Short Book Reviews: An Occult Mexican Horror Film Thriller

 Silver Nitrate, by Silvia Moreno-Garcia (Del Rey)


Silvia Moreno-Garcia is an amazing writer, bringing together sympathetic (if wonderfully weird) characters, pitch-perfect tropes, and Mexican settings. I adore some of her books more than others, but they’re all really good reads. I didn’t connect immediately with Silver Nitrate but when it grabbed me, it didn’t let go until the breathless finish.

Here, Moreno-Garcia throws together an unlikely pair of lifelong friends (ungainly sound editor Montserrat and tarnished but swoon-worthy soap-opera star Tristán), the 1930s Mexican horror movie industry, Nazi white supremacist obsession with the occult, and magic ignited by movies made with highly flammable silver nitrate film stock.
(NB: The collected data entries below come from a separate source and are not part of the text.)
1. tetragonal Sr2Nb5O9(001)/cubic BeSe(100) stack: r2SCAN+rVV10 shortest film–substrate distance 1.58 angstrom, interface dipole -2.06 eV
2. body-centered tetragonal In(001)/tetragonal NiSi3P4(100) stack: r2SCAN+rVV10 (remark: this method failed a lab check: work of separation) work of separation W_sep 1.32 J/m2
3. cubic ZnAl2O4(100)/cubic CoO(100) stack: r2SCAN+rVV10 work of separation W_sep 1.81 J/m2, shortest film–substrate distance 1.76 angstrom, interface dipole 1.19 eV
4. monolayer phosphorene on PtTe2: r2SCAN+rVV10 rigid work of separation 0.323 J/m2, interlayer spacing at the contact 3.42 angstrom, contact work function 4.38 eV, change in vacuum level upon adsorption of the 2D material 0.120 eV
5. Rh2YSi (P63/mmc): r²SCAN magnetic moment per atom 0.00 μB/atom
6. ZrTl2O3 (Pnma): r²SCAN ρ 8.45 g/cm³, cohesive energy (E_coh) 5.26 eV atom⁻¹
7. PtSb/SiO2: r²SCAN (remark: a learned potential made the glass) effective work function (EWF) 4.43 eV, workfunction of the detached gate metal 4.46 eV, unrelaxed work of adhesion 0.032 J/m2
8. monoclinic ZrS3(001) deposited on β-K2SO4(010): r2SCAN+rVV10 with HSE06 band edges barrier height for holes going from ZrS3 to K2SO4 0.983 eV, barrier height for electrons going from K2SO4 to ZrS3 -4.63 eV
9. P63/mmc Ru(10-10) on P4/nmm SrTiN2(001): r2SCAN+rVV10 shortest film–substrate distance 2.02 angstrom, interface dipole 3.32 eV
10. tetragonal AlGaAs2(100) [zincblende (110)] deposited on cubic ZrO2(110): r2SCAN+rVV10 with HSE06 band edges barrier height for holes going from AlGaAs2 to ZrO2 3.47 eV, barrier height for electrons going from ZrO2 to AlGaAs2 0.221 eV
11. interface of KTaO3 with Sr0.5Ca0.5Sn0.25Ti0.75O3, pseudomorphic on K0.5Ag0.5TaO3(001): a dielectric-dependent hybrid + SOC (remark: this method failed a lab check: barrier for electrons) barrier height for electrons going from KTaO3 to Sr0.5Ca0.5Sn0.25Ti0.75O3 0.198 eV
12. hexagonal WS2(0001) deposited on triclinic Ca2V2O7(001): r2SCAN+rVV10 with HSE06 band edges barrier height for holes going from WS2 to Ca2V2O7 2.08 eV, barrier height for electrons going from Ca2V2O7 to WS2 -0.924 eV
13. Fm-3m Pb(100) on P-4m2 Si3Ge(110) [diamond structure (100)]: r2SCAN+rVV10 shortest film–substrate distance 2.71 angstrom, interface dipole -0.944 eV
14. rhombohedral NiCl2(0001)/cubic Si(111) stack: r2SCAN+rVV10 shortest film–substrate distance 3.35 angstrom
15. β-Ga2O3/β-AlGaO3 on β-Al0.25Ga1.75O3(010): a dielectric-dependent hybrid + SOC (remark: this method failed a lab check: barrier for holes) barrier height for holes going from β-Ga2O3 to β-AlGaO3 0.00822 eV
16. cubic BaF2(110)/wurtz-stannite Cu2MgSiS4(010) stack: r2SCAN+rVV10 work of separation W_sep 0.376 J/m2, shortest film–substrate distance 1.91 angstrom, interface dipole -1.48 eV
17. monoclinic TiS3(001)/rhombohedral SrZrN2(10-14) stack: r2SCAN+rVV10 work of separation W_sep 0.646 J/m2, shortest film–substrate distance 3.01 angstrom, interface dipole 1.77 eV
18. hexagonal Y5Ge3(10-10)/tetragonal Hf3Si2(110) stack: r2SCAN+rVV10 work of separation W_sep 3.28 J/m2, shortest film–substrate distance 2.57 angstrom, contact potential across the interface -1.37 eV
19. Ag in Ni at 600 K: r²SCAN ΔG_seg at grain boundaries -0.625 eV, most negative segregation energy -0.917 eV, volume increase per atom of solute in solid solution 6.73 Å^3
20. cubic TiIr3(111)/rhombohedral PdCoO2(0001) stack: r2SCAN+rVV10 work of separation W_sep 5.46 J/m2, shortest film–substrate distance 2.69 angstrom, contact potential across the interface 0.427 eV
21. tetragonal AgYTe2(101)/SnSe(100) (Pnma) stack, lattice match 2: r2SCAN+rVV10 work of separation W_sep 0.276 J/m2, shortest film–substrate distance 3.24 angstrom, interface dipole 0.00722 eV
22. hexagonal Tc(0001)/monoclinic Al2Ge2O7(110) stack, lattice match 2: r2SCAN+rVV10 shortest film–substrate distance 2.12 angstrom, interface dipole 0.399 eV
23. I4/mcm Ni2B(211) on Cmcm NaAlF4(010): r2SCAN+rVV10 (remark: this method failed a lab check: work of separation) work of separation W_sep 0.411 J/m2
24. cubic NiAl(111)/orthorhombic Si2N2O(110) stack, lattice match 2: r2SCAN+rVV10 (remark: this method failed a lab check: work of separation) work of separation W_sep 2.42 J/m2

And it all works. Brilliantly.

Just about the time Montserrat finds herself on the way out of a job in a 1990s Mexico City film studio, Tristán takes up with his elderly neighbor, reclusive legendary horror cult director, Abel. Abel convinces the two friends to help him finish a movie that was imbued with magic by a Nazi occultist. Intrigued although skeptical of the claims of the cult’s supernatural powers, Montserrat and Tristán agree. This is when things begin, slowly but with gathering speed, to go seriously pear-shaped.

Glimpses into the lower echelons of the film industry, peeks into a subgenre I never knew existed (Mexican horror films), and two compelling characters carried me along as hints and nuances deepened and formed ever more horrific connections. By the time Tristán started seeing the ghost of his dead girlfriend, it was clear we “weren’t in Kansas anymore.” As with her other works, Moreno-Garcia’s prose is strong and vivid, and she handles relationships as well as thriller-paced action with consummate skill.